Recently in a SEED group paper discussion, we re-visited the words of Stan Kaplan in his 1997 "The Words of Risk Analysis."  This is a transcript of a plenary lecture delivered to an Annual Meeting of the Society for Risk Analysis.  SEED Ph.D. student Vikram Rao presents some highlights from this article that I'm sure you'll enjoy as well.

I enjoyed the Kaplan article. I liked how it was written in an informal style which helped the article flow well and was easy to understand. It was a good introduction to risk analysis. It asked the three questions needed for a risk assessment – What can happen?, How likely is it?, and What are the consequences? These constitute the risk triplet. The diagrams were helpful, especially the dose response curve and the evidenced based approach.  And the diagrams that explained the decision making process with QRA were especially useful to get an overview of the whole process.
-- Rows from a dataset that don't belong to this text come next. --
Relaxed structures: Ta2W3

One point defect at a time was put into Ta2W3: W vacancy (next to 6 Ta and 2 W); W vacancy (next to 4 Ta and 4 W). The perfect cell has 35 atoms. Its lattice was held, and the atoms relaxed.

Ta2W3 (R-3m), relaxed in r2SCAN:
{"group": "R-3m", "cell": {"a": 4.526, "c": 14.054}, "sites": [["Ta", "6c", 0, 0, 0.3973], ["W", "3a", 0, 0, 0], ["W", "6c", 0, 0, 0.1958]]}

Ta2W3 (R-3m), relaxed in r2SCAN+SOC:
{"group": "R-3m", "cell": {"a": 4.531, "c": 14.025}, "sites": [["Ta", "6c", 0, 0, 0.3973], ["W", "3a", 0, 0, 0], ["W", "6c", 0, 0, 0.1958]]}

A neutral W vacancy (next to 6 Ta and 2 W) in Ta2W3 (R-3m), 35-atom cell, relaxed in r2SCAN:
{"group": "R-3", "cell": {"a": 11.974, "c": 14.054}, "sites": [["Ta", "6c", 0, 0, 0.3975], ["Ta", "18f", 0.0451, 0.2303, 0.0623], ["Ta", "18f", 0.0473, 0.2379, 0.2694], ["W", "6c", 0, 0, 0.1941], ["W", "18f", 0.0468, 0.2388, 0.8611], ["W", "18f", 0.0481, 0.2384, 0.4707], ["W", "18f", 0.0492, 0.2399, 0.666]]}

A neutral W vacancy (next to 6 Ta and 2 W) in Ta2W3 (R-3m), 35-atom cell, relaxed in PBEsol:
{"group": "R-3", "cell": {"a": 11.927, "c": 13.935}, "sites": [["Ta", "6c", 0, 0, 0.3978], ["Ta", "18f", 0.0452, 0.2304, 0.0625], ["Ta", "18f", 0.0473, 0.2378, 0.2691], ["W", "6c", 0, 0, 0.1944], ["W", "18f", 0.0469, 0.239, 0.8615], ["W", "18f", 0.048, 0.2385, 0.4702], ["W", "18f", 0.0491, 0.2399, 0.666]]}

A neutral W vacancy (next to 6 Ta and 2 W) in Ta2W3 (R-3m), 35-atom cell, relaxed in r2SCAN+SOC:
{"group": "R-3", "cell": {"a": 11.988, "c": 14.025}, "sites": [["Ta", "6c", 0, 0, 0.3975], ["Ta", "18f", 0.0452, 0.2302, 0.0623], ["Ta", "18f", 0.0473, 0.2378, 0.2694], ["W", "6c", 0, 0, 0.1939], ["W", "18f", 0.047, 0.2391, 0.861], ["W", "18f", 0.048, 0.2384, 0.4707], ["W", "18f", 0.0491, 0.2399, 0.666]]}

A neutral W vacancy (next to 4 Ta and 4 W) in Ta2W3 (R-3m), 35-atom cell, relaxed in r2SCAN:
{"group": "R3", "cell": {"a": 11.974, "c": 14.054}, "sites": [["Ta", "3a", 0, 0, 0.3975], ["Ta", "3a", 0, 0, 0.6066], ["Ta", "9b", 0.0482, 0.2374, 0.0635], ["Ta", "9b", 0.0485, 0.2381, 0.2696], ["Ta", "9b", 0.1421, 0.7138, 0.6036], ["Ta", "9b", 0.1478, 0.7118, 0.3991], ["W", "3a", 0, 0, 0.1954], ["W", "3a", 0, 0, 0.9981], ["W", "9b", 0.047, 0.2394, 0.6663], ["W", "9b", 0.0472, 0.2366, 0.8599], ["W", "9b", 0.0483, 0.2388, 0.4706], ["W", "9b", 0.1426, 0.7143, 0.0002], ["W", "9b", 0.1427, 0.7134, 0.196], ["W", "9b", 0.1429, 0.7153, 0.8042]]}

A neutral W vacancy (next to 4 Ta and 4 W) in Ta2W3 (R-3m), 35-atom cell, relaxed in PBEsol:
{"group": "R3", "cell": {"a": 11.927, "c": 13.935}, "sites": [["Ta", "3a", 0, 0, 0.3978], ["Ta", "3a", 0, 0, 0.6065], ["Ta", "9b", 0.0483, 0.2375, 0.0637], ["Ta", "9b", 0.0483, 0.2382, 0.2691], ["Ta", "9b", 0.1422, 0.7139, 0.6032], ["Ta", "9b", 0.148, 0.712, 0.3994], ["W", "3a", 0, 0, 0.1955], ["W", "3a", 0, 0, 0.9977], ["W", "9b", 0.0471, 0.2395, 0.6663], ["W", "9b", 0.0473, 0.2368, 0.8607], ["W", "9b", 0.0483, 0.2387, 0.4703], ["W", "9b", 0.1425, 0.7141, 0.0001], ["W", "9b", 0.1427, 0.7134, 0.1964], ["W", "9b", 0.1428, 0.7153, 0.8037]]}

A neutral W vacancy (next to 4 Ta and 4 W) in Ta2W3 (R-3m), 35-atom cell, relaxed in r2SCAN+SOC:
{"group": "R3", "cell": {"a": 11.988, "c": 14.025}, "sites": [["Ta", "3a", 0, 0, 0.3975], ["Ta", "3a", 0, 0, 0.6066], ["Ta", "9b", 0.0482, 0.2374, 0.0635], ["Ta", "9b", 0.0484, 0.2381, 0.2695], ["Ta", "9b", 0.142, 0.7138, 0.6037], ["Ta", "9b", 0.1481, 0.7119, 0.3991], ["W", "3a", 0, 0, 0.1953], ["W", "3a", 0, 0, 0.9979], ["W", "9b", 0.0471, 0.2396, 0.6661], ["W", "9b", 0.0473, 0.2366, 0.86], ["W", "9b", 0.0482, 0.2388, 0.4706], ["W", "9b", 0.1426, 0.7142, 0.0002], ["W", "9b", 0.1428, 0.7134, 0.196], ["W", "9b", 0.1428, 0.7152, 0.8042]]}

In 2.092 7.832 3.229
O 5.992 7.757 3.197
Zn 7.261 3.254 3.281
O 7.633 5.182 3.265
In 0.54 1.979 3.427
In 0.205 10.517 3.443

We need to recognize that risk assessments are going to be a bigger part of our decision making process considering the complexity of systems today. Systems such as aircraft, cars, and microprocessors have so many parts that the complexity is even bigger than before. Mitigating risks is a key to having successful complex systems. We need to be able to identify risks and have strategies for overcoming them. We can do this by eliciting expert opinions, doing simulations, and increasing our knowledge base.

We also see the rise in risks that have consequences on a national and global scale, such as global warming and climate change. By recognizing that effective risk mitigating strategies have vast importance today we can prepare ourselves well for the challenges of the future.